Write out, word for word, the part of the listing below that opens with the line containing "0.67 W/mK |" and closes with the line containing "E(VB−1) 0.52 eV |", keeping both of those lines and adding no others.
:::
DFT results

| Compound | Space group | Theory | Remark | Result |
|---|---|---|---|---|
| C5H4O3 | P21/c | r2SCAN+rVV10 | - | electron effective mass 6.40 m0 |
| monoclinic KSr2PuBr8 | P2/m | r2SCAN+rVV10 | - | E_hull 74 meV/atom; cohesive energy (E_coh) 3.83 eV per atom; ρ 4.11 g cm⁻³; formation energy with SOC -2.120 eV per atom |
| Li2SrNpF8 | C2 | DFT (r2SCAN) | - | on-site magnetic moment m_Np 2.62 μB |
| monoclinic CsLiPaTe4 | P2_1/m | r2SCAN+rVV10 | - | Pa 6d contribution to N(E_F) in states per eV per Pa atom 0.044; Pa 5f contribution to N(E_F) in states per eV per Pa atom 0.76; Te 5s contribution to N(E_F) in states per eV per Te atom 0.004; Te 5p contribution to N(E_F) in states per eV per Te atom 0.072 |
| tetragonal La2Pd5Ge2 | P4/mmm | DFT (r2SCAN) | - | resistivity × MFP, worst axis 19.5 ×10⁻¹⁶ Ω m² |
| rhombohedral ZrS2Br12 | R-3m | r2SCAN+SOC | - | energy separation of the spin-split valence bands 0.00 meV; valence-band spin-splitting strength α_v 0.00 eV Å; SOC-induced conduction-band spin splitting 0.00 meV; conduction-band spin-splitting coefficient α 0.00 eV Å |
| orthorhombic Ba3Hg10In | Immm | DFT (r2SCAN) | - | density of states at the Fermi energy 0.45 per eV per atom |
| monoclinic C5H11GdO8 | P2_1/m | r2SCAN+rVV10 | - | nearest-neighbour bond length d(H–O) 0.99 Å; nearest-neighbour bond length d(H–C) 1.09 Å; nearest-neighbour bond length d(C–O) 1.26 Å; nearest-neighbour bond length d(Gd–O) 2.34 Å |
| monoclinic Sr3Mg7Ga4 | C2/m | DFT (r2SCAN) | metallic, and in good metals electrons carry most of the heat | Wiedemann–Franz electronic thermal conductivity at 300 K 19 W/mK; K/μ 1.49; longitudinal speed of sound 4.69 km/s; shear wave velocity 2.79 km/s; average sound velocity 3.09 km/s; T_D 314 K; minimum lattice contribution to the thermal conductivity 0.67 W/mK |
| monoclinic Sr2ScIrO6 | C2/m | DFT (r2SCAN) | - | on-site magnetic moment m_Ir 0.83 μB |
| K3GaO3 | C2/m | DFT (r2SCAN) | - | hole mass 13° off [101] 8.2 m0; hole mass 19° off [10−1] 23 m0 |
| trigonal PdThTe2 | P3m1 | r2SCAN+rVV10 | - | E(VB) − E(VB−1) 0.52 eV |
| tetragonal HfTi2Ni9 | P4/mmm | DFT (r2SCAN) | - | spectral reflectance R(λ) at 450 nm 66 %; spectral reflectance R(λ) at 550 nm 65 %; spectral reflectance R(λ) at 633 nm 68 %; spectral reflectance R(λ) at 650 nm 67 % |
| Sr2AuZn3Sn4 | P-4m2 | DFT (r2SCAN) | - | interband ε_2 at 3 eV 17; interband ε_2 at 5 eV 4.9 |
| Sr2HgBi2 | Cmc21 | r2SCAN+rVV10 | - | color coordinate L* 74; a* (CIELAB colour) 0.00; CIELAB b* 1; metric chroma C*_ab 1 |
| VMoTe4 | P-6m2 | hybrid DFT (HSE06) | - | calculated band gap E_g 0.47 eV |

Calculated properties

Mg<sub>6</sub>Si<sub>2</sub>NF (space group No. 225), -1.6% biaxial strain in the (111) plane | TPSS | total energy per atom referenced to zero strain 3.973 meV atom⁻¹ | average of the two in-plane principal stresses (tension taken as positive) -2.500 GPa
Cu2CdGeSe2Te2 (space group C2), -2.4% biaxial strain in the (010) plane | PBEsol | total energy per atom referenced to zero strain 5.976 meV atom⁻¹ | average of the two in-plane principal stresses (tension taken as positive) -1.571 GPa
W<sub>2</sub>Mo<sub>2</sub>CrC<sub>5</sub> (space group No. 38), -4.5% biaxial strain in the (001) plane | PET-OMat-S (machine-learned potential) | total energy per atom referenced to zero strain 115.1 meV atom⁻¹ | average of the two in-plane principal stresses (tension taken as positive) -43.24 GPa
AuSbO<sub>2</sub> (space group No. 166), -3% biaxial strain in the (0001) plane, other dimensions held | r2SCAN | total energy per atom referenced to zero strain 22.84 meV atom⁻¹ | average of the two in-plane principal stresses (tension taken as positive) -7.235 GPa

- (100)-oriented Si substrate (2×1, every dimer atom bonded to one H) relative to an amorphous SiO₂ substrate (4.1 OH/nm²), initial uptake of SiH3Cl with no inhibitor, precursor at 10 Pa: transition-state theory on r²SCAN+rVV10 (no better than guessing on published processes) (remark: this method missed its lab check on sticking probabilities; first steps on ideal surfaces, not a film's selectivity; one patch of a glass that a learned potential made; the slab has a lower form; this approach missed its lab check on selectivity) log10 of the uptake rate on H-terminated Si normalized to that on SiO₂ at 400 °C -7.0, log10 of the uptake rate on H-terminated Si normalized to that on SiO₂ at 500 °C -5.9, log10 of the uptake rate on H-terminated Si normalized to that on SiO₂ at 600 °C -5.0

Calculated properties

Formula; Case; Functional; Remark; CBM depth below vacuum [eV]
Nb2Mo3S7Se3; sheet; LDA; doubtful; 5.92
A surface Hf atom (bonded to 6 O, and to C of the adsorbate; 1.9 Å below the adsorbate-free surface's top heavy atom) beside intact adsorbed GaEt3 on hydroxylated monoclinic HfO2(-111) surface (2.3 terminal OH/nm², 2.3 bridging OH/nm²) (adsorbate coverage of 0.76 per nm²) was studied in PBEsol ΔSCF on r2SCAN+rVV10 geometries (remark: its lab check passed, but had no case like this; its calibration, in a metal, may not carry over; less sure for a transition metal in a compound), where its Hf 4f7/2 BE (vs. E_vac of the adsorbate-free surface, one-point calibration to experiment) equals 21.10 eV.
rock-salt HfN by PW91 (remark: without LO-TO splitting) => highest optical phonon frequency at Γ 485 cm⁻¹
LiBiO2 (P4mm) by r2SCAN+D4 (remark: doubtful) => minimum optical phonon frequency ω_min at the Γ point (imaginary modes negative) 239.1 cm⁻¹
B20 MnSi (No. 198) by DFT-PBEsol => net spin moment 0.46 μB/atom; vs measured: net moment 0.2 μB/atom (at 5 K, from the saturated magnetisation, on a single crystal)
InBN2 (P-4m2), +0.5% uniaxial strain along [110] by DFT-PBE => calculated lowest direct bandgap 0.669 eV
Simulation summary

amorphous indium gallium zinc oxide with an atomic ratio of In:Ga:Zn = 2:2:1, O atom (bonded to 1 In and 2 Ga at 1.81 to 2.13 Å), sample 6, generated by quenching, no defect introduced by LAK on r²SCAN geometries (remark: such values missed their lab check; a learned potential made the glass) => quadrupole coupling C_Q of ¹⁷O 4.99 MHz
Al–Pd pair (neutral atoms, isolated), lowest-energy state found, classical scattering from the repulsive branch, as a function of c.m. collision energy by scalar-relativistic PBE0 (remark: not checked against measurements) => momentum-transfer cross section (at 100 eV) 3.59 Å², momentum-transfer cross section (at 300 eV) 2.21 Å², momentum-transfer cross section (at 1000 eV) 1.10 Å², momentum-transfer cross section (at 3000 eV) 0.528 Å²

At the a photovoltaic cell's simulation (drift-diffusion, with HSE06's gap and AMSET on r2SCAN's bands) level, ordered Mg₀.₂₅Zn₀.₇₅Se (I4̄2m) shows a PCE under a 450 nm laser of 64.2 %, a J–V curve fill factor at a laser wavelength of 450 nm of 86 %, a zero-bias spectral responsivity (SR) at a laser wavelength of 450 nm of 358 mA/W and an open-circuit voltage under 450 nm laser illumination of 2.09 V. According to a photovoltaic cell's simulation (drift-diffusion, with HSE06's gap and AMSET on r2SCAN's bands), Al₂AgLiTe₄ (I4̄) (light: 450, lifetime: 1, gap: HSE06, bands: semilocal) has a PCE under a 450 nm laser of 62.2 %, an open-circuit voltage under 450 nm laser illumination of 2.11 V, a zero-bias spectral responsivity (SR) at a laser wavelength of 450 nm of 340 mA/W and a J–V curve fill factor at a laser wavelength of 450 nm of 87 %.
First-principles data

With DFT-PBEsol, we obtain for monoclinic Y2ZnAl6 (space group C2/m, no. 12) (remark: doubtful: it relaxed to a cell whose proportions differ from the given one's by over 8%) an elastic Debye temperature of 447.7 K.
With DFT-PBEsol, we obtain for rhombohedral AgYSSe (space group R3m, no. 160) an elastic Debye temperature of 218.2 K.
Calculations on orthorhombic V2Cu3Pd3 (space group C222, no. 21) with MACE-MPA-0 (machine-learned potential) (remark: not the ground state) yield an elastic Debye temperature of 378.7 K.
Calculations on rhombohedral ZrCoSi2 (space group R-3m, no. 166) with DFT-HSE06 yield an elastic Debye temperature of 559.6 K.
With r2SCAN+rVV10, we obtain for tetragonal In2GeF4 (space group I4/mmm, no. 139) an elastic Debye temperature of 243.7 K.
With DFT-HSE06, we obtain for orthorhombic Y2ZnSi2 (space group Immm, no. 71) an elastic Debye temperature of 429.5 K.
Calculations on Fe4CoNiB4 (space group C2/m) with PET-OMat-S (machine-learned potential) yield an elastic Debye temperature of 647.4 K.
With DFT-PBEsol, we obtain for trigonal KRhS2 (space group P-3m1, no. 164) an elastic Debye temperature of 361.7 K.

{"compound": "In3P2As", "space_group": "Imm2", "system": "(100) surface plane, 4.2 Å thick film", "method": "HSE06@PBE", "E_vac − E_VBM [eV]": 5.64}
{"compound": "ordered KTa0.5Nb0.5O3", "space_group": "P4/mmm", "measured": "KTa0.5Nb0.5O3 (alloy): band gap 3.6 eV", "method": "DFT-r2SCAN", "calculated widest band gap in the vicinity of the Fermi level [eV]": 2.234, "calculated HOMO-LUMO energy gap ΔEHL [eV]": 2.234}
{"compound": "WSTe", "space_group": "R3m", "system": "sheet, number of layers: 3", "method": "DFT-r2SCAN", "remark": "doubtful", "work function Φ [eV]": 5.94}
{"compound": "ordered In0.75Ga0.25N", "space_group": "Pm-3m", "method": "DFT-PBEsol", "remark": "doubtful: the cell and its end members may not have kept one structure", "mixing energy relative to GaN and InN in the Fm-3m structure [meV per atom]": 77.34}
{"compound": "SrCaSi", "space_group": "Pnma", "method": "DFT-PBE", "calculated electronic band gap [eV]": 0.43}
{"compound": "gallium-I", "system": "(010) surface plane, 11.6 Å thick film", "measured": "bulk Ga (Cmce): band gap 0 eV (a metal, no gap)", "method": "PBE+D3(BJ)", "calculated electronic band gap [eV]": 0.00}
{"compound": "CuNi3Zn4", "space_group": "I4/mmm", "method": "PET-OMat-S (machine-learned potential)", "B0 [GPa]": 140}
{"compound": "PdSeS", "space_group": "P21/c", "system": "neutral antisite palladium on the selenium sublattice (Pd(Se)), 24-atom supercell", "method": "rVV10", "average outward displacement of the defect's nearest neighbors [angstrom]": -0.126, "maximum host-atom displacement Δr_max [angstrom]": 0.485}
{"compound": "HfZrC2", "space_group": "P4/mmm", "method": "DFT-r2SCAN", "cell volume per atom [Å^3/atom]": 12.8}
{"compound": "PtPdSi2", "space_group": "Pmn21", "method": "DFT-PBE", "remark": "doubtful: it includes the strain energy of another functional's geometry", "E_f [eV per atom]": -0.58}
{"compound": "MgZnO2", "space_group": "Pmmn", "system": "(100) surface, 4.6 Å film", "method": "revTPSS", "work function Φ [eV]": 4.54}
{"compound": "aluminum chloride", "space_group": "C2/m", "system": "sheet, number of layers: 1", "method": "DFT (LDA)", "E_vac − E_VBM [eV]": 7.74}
:::
(Response below)
| monoclinic Sr3Mg7Ga4 | C2/m | DFT (r2SCAN) | metallic, and in good metals electrons carry most of the heat | Wiedemann–Franz electronic thermal conductivity at 300 K 19 W/mK; K/μ 1.49; longitudinal speed of sound 4.69 km/s; shear wave velocity 2.79 km/s; average sound velocity 3.09 km/s; T_D 314 K; minimum lattice contribution to the thermal conductivity 0.67 W/mK |
| monoclinic Sr2ScIrO6 | C2/m | DFT (r2SCAN) | - | on-site magnetic moment m_Ir 0.83 μB |
| K3GaO3 | C2/m | DFT (r2SCAN) | - | hole mass 13° off [101] 8.2 m0; hole mass 19° off [10−1] 23 m0 |
| trigonal PdThTe2 | P3m1 | r2SCAN+rVV10 | - | E(VB) − E(VB−1) 0.52 eV |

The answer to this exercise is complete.